I learned about the church forests in Ethiopia in this National Geographic article. In a time when environmental news is almost exclusively terrible, this was a much-needed ray of hope.
This report from Boston University about EDH, the Haitian electric company, came out a year ago, but for some reason it was only this month that the local press reported on it. This made very depressing reading. It has a lot of statistics in it, many of which mean little to me. One, for example, was that the average Haitian person consumes 37 kWh per year of electricity. Because I have a limited idea of what a kWh is or how much is a lot, I googled US statistics for comparison purposes. The average US resident consumes 11,980 kWh per year of electricity. I mean, c'mon now. At this point we are not even talking about the same planet. Thirty-seven versus eleven thousand nine hundred and eighty? And guess which one of these two countries, 700 miles apart, will suffer worse results from global climate change?

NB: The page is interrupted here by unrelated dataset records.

Calculated properties

- ZrVN2 (Pmm2): PET-OMat-S (machine-learned potential) shear modulus (VRH average) 161.6 GPa, isotropic Young's modulus in the Voigt–Reuss–Hill (VRH) scheme 401.8 GPa, νH 0.243, isotropic aggregate VP 8.408 km s⁻¹, transverse wave speed cT in a polycrystalline solid 4.897 km s⁻¹, Debye temperature derived from elastic moduli 738.9 K
- CuAlO2 (R3m): SevenNet-0 (machine-learned potential) volume per atom 11.3 A^3/atom; vs lab value: CuAlO2 (R-3m): volume = 10.04 Å³/atom (diffraction)
- TiMoPt2Ni2 (C2/m), -1% biaxial strain in the (001) plane: PBE lattice constant a 8.702 Å, cell parameter along the b axis 2.733 Å, unit cell dimension c 7.673 Å, mass density 12.93 g/cm³, average nearest-neighbor distance 2.632 Å, minimum first-shell distance around Ti 2.687 Å
- BaAl2HfO6 (R32): SevenNet-0+D3(BJ) (machine-learned potential) volume per atom 10.8 A^3/atom
- Ge2SSe (R-3m): PET-OMat-S (machine-learned potential) (remark: without LO-TO splitting) ω_max(Γ) 178 cm^-1
- Hg6S5Se (P3m1): PET-MAD-S 1.6 (machine-learned potential) stiffness matrix element C44 10.34 GPa, νH 0.389, isotropic aggregate VP 3.041 km s⁻¹, transverse wave speed cT in a polycrystalline solid 1.295 km s⁻¹, Debye temperature derived from elastic moduli 145.7 K
- GaAlPSb (P3m1): PBEsol (remark: without LO-TO splitting) ω_max(Γ) 416 cm^-1
- La2NiTi3O10 (I-4m2), +1.5% biaxial strain in the (110) plane: SevenNet-0 (machine-learned potential) strain energy 3.591 meV/atom, mean in-plane stress σ∥ (positive = tensile) 3.072 GPa
- Hg3Zn (Pm-3m): PET-OMat-S (machine-learned potential) volume per atom 26.7 A^3/atom
- GaAlN2 (P3m1): PBEsol volume per atom 10.9 A^3/atom
- zinc-blende GeC (F-43m), +2.4% uniaxial strain along [111]: PBE volume per atom 12.5 A^3/atom
- Mo6PbS8 (R-3), +3% biaxial strain in the (0001) plane: PBEsol volume per atom 19.1 A^3/atom; vs lab value: unstrained Mo6PbS8 (R-3): volume = 18.63 Å³/atom (diffraction)
- MgCdNi4O8 (I-4m2): PBE net magnetization 0.28 μ_B/atom
- EuCu6Al6 (C2/m): PBE+U volume per atom 15.1 A^3/atom
- BSb, nanosheet, +1% biaxial strain in its plane: PBE calculated direct band gap 0.369 eV
- Al3PAs2 (Imm2): PET-OMat-S (machine-learned potential) bulk modulus B 72 GPa
- In2SeS (R3m), +2.25% shear strain between [1-100] and [0001]: SevenNet-l3i5+D3(BJ) (machine-learned potential) softest optical mode frequency at q = 0 (negative if unstable) 33.76 cm^-1
- Ge2SiC (Pmm2): PBEsol lattice constant a 3.344 Å, cell parameter along the b axis 3.801 Å, unit cell dimension c 10.49 Å, mass density 4.618 g/cm³, average nearest-neighbor distance 2.160 Å, minimum first-shell distance around C 1.919 Å
- W5Mo2 (Fmmm), +1.2% uniaxial strain along [010]: EAM (force field) strain energy 2.688 meV/atom, uniaxial tensile stress (negative in compression) 4.549 GPa
- CdBe4S3Se2 (R3m): PBEsol stiffness matrix element C13 41.93 GPa, stiffness matrix element C33 183.5 GPa, stiffness matrix element C44 35.50 GPa, νH 0.268, isotropic aggregate VP 5.904 km s⁻¹, transverse wave speed cT in a polycrystalline solid 3.323 km s⁻¹
- Ga2SeS, nanosheet: PBE+D3 effective mass of electrons 0.19 m_e
- Pb2InTaO6 (Pmm2): r²SCAN+rVV10 (remark: doubtful: it includes the strain energy of another functional's geometry) enthalpy of formation -2.15 eV per atom
- Na3VO4 (I-42m), +2.4% biaxial strain in the (001) plane: PBEsol lattice constant a 5.119 Å, unit cell dimension c 9.191 Å, mass density 2.536 g/cm³, average nearest-neighbor distance 1.946 Å, minimum first-shell distance around V 1.723 Å, d_max from V to its first coordination shell 1.723 Å; vs lab value: unstrained Na3VO4 (cubic): density = 2.722 g/cm³
- InCu2 (P-3m1): r²SCAN mass density 8.555 g/cm³, average nearest-neighbor distance 2.589 Å, lattice constant a 2.949 Å, unit cell dimension c 6.236 Å, mean bond length between the In site and its 12 nearest neighbours 2.869 Å
- BaPbO3 (Imma), +1% uniaxial strain along [100]: r²SCAN lattice constant a 6.113 Å, cell parameter along the b axis 8.530 Å, unit cell dimension c 6.110 Å, mass density 8.183 g/cm³, average nearest-neighbor distance 2.278 Å, minimum first-shell distance around Pb 2.171 Å; vs lab value: BaPbO3 (orthorhombic distorted perovskite, Imma): a = 6.02, b = 6.063, c = 8.501 Å (ceramic, 300 K, Ibmm setting, X-ray powder diffraction, on the paper's own axes); unstrained BaPbO3 (perovskite type): density = 8.352 g/cm³ (X-ray cell volume)
- ScYAl2O6 (R32): HSEsol calculated VBM–CBM gap 5.83 eV
- Hf4ZrO10 (C2/m): PBEsol calculated VBM–CBM gap 3.60 eV
- SnSi3O8 (P3m1): SevenNet-0 (machine-learned potential) volume per atom 19.8 A^3/atom
- HfPtSe2Te2 (P2/m), at 6 GPa: r²SCAN d_max from Pt to its first coordination shell 2.759 Å, (V − V0)/V0 -14.20 %
- CoTi (Pm-3m): r²SCAN net magnetization 0.43 μ_B/atom
- RuNiSi4 (R-3m), at 1.5 GPa: PBEsol (V − V0)/V0 -0.897 %
- HfPtS2Te2 (Pm), +2% biaxial strain in the (001) plane: LDA DOS within ~0.2 eV of EF 0.130 states/eV per atom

{"compound": "gas-phase dissociative electron attachment e⁻ + IrMeCl2 → IrCl2 + CH3⁻", "method": "CCSD(T)//ωB97X-D3(BJ)", "remark": "not checked against measurements", "thermochemical threshold at 0 K [eV]": 2.30}
{"compound": "silicon", "system": "hydrogen–vacancy complex (Hᵢ–V_Si), charge 0, spin 1/2, about Cs symmetry, nucleus: Si with 4 Si at 2.34 to 2.38 Å, 5.95 Å from the atom with the most spin, mean of 2 alike", "method": "DD-PBE0 on HSE06 geometries", "net spin within the atom's Voronoi cell [electrons]": 0.022}
{"compound": "amorphous 2:3:1 indium-gallium-zinc oxide", "system": "O atom (neighbours Ga at 1.84 Å (which has 4 O), Ga at 1.84 Å (4 O), Zn at 2.21 Å (4 O); 2.7 Å from the defect) at an O vacancy holding one H (charge +1; as H on metal; the missing O was bonded to 1 In and 2 Ga; nearest metals Ga at 2.0 Å, In at 2.0 Å, Ga at 2.4 Å, Ga at 3.5 Å and Zn at 3.5 Å)", "method": "HSE06 ΔSCF on r²SCAN geometries", "remark": "not checked against measurements; a learned potential made the glass; without the cell's charged background, about 0.2 eV higher per unit of positive charge", "oxygen 1s core-level binding energy minus its mean value in the film without defects [eV]": -0.05}
{"compound": "gas-phase negative-ion formation process NiH + e⁻ → H + Ni⁻", "method": "CCSD(T)//ωB97X-D3(BJ)", "remark": "not checked against measurements", "thermochemical threshold at 0 K [eV]": 1.70}
{"compound": "P4mm BaTiO₃(001) slab between two SrO-terminated SrRuO₃(001) electrodes held at the same potential", "system": "17 cation planes thick, ending in TiO2, cubic perovskite SrRuO3 strained to fit the film, abrupt single-domain model, with Al in place of all the outermost cations at its top interface, polarized toward the top interface", "method": "PBEsol with a finer k-mesh on r²SCAN+rVV10 geometries", "remark": "the same calculation in HSE06 missed its lab check; sensitive to spin", "φBn at the interface where P points from the electrode into the film [eV]": 0.99, "EC − EF at the interface that the polarisation points towards [eV]": 0.97, "p-type Schottky barrier with polarisation pointing away from the interface [eV]": 0.84, "p-type SBH (polarization into the interface) [eV]": 0.85}
{"compound": "Al", "space_group": "Fm-3m", "system": "open step along [11-2] on the (111) surface, unreconstructed, one layer high, from the vicinal (243) surface with terraces 8.5 Å wide", "method": "LDA on rescaled PBEsol geometries", "remark": "the same calculation in r2SCAN+rVV10 missed its lab check", "E_step per period along the step [meV]": 479, "ledge energy per unit length [meV/Å]": 98.1}
{"compound": "amorphous In-Ga-Zn oxide (In:Ga:Zn = 4:1:1)", "system": "O atom (bonded to 2 In and 1 Zn; 2.69 Å from the defect) at interstitial H (charge -1; as H on metal; nearest metals In at 1.8 Å, In at 2.1 Å, Zn at 2.2 Å, Zn at 2.8 Å and Ga at 3.0 Å)", "method": "r²SCAN", "remark": "such values missed their lab check; a learned potential made the glass; the structure isn't a minimum in HSE06; usually not the lowest form at this charge", "C_Q(¹⁷O) [MHz]": 4.71, "quadrupole asymmetry parameter η": 0.56}
{"compound": "aqueous conversion of [CuBr(H2O)3] (distorted tetrahedral, singlet) to [CuBr(H2O)] (linear, singlet)", "system": "balanced with H2O(l)", "method": "r²SCAN-D4/SMD//B3LYP-D4 with no outer waters", "remark": "not checked against measurements", "standard Gibbs energy difference (products − reactants) at 25 °C [kJ/mol]": -11.6}
{"compound": "TS1 for Si-O hydrolysis of Si(OH)₃-OSiH₃ (SiO₂ cluster model) in water", "system": "2 further explicit waters, in pure water, associative path; at this point: Si-O forms", "method": "ωB97M-V/SMD//B3LYP-D4", "Si-O Wiberg bond order (bond to the leaving group)": 0.64, "q_IAO(central Si) [e]": 1.90, "IAO-derived partial atomic charge on the O being displaced [e]": -1.04, "Wiberg bond index of the forming Si–O bond": 0.23}
{"compound": "gallium arsenide", "system": "zinc interstitial defect (Znᵢ), +2 charge state, 1 × 10²⁰ defects per cm³, excluding phonon scattering by free carriers", "method": "PBEsol (partly with r²SCAN force constants) + T-matrix and Boltzmann transport", "remark": "the same calculation in r2SCAN missed its lab check on dopants that give free carriers; the defect's scattering is probably a little low", "lattice thermal conductivity κL at 300 K with the defect modeled as a massless force-constant perturbation [W/m·K]": 24.3}
{"compound": "ferroelectric LiNbO3", "space_group": "R3c", "system": "La on Li's site", "method": "DD-RSH-CAM", "remark": "the carriers may be the host's own; a charge may not be stable; a further charge may be stable", "maximum stable charge state [e]": 3}
{"compound": "a-Al₂O₃ with a surface OH coverage of 7.2 per nm²", "system": "reaction O-H* + MoOCl4 → O-MoOCl3* + HCl at a full inhibitor layer of ethanol (bound by EtOH + OH* → C2H5O* + H2O; 5.4 per nm²), less one molecule per cell,, 1.11 nm² slab cell, gas phase at 10 Pa", "method": "transition-state theory on HSE06-D3(BJ)//r²SCAN+rVV10", "remark": "not checked against measurements; from a constrained structure, not a true saddle; one patch of a glass that a learned potential made; the slab has a lower form; with estimated vibrations", "decadic logarithm of the rate coefficient in s⁻¹ for reaction out of the adsorbed state at 400 °C": -1.4}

In March, a Facebook friend posted this article about civility of discourse. Here's a little taste: "The ego utilizes cruelty because cruelty provides drama, chaos, hate and division - all the ingredients that the ego needs to remain in the driver’s seat; all at a low cost. But is the cost really so low? Our ego feeds off the ego of others. The back and forth we engage in only grows the ego, drains energy, and perpetuates a false feeling that unless we keep going, we are creating a deficit in our identity. To starve the ego, we have to pay the low, low price of compassion. It’s actually not as costly as cruelty in the long run. Compassion produces a tangible return, with interest. In fact, investing compassion into a conversation is about one of the most lucrative investments a person can make."
I learned this month that according to one of my eighth graders, I am a "lit teacher." That's not lit, short for literature (though I am that), but lit, meaning cool and shiny. Or something like that. And she's probably already changed her mind. But it was still nice to hear it.
I learned that according to this article in French from Le Monde, the Haitian cohort in their thirties now, so in their early twenties when the earthquake of 2010 happened, is being called by some people "la génération fin du monde," the end of the world generation. They watched the apocalyptic events of 2010, and survived them as so many others did not; they expected things to change, but somehow that didn't happen. Now, according to the article, they are the ones orchestrating some of the current political upheaval.
After a conversation with a friend in my writing group about narrative arcs, I clicked on this article about other metaphors besides arcs we could use for how fiction progresses. Crystalline? Orange-shaped? Labyrinthine? Spiral?
What a bizarre collection of new directions my mind went in this month! I wonder what April has in store?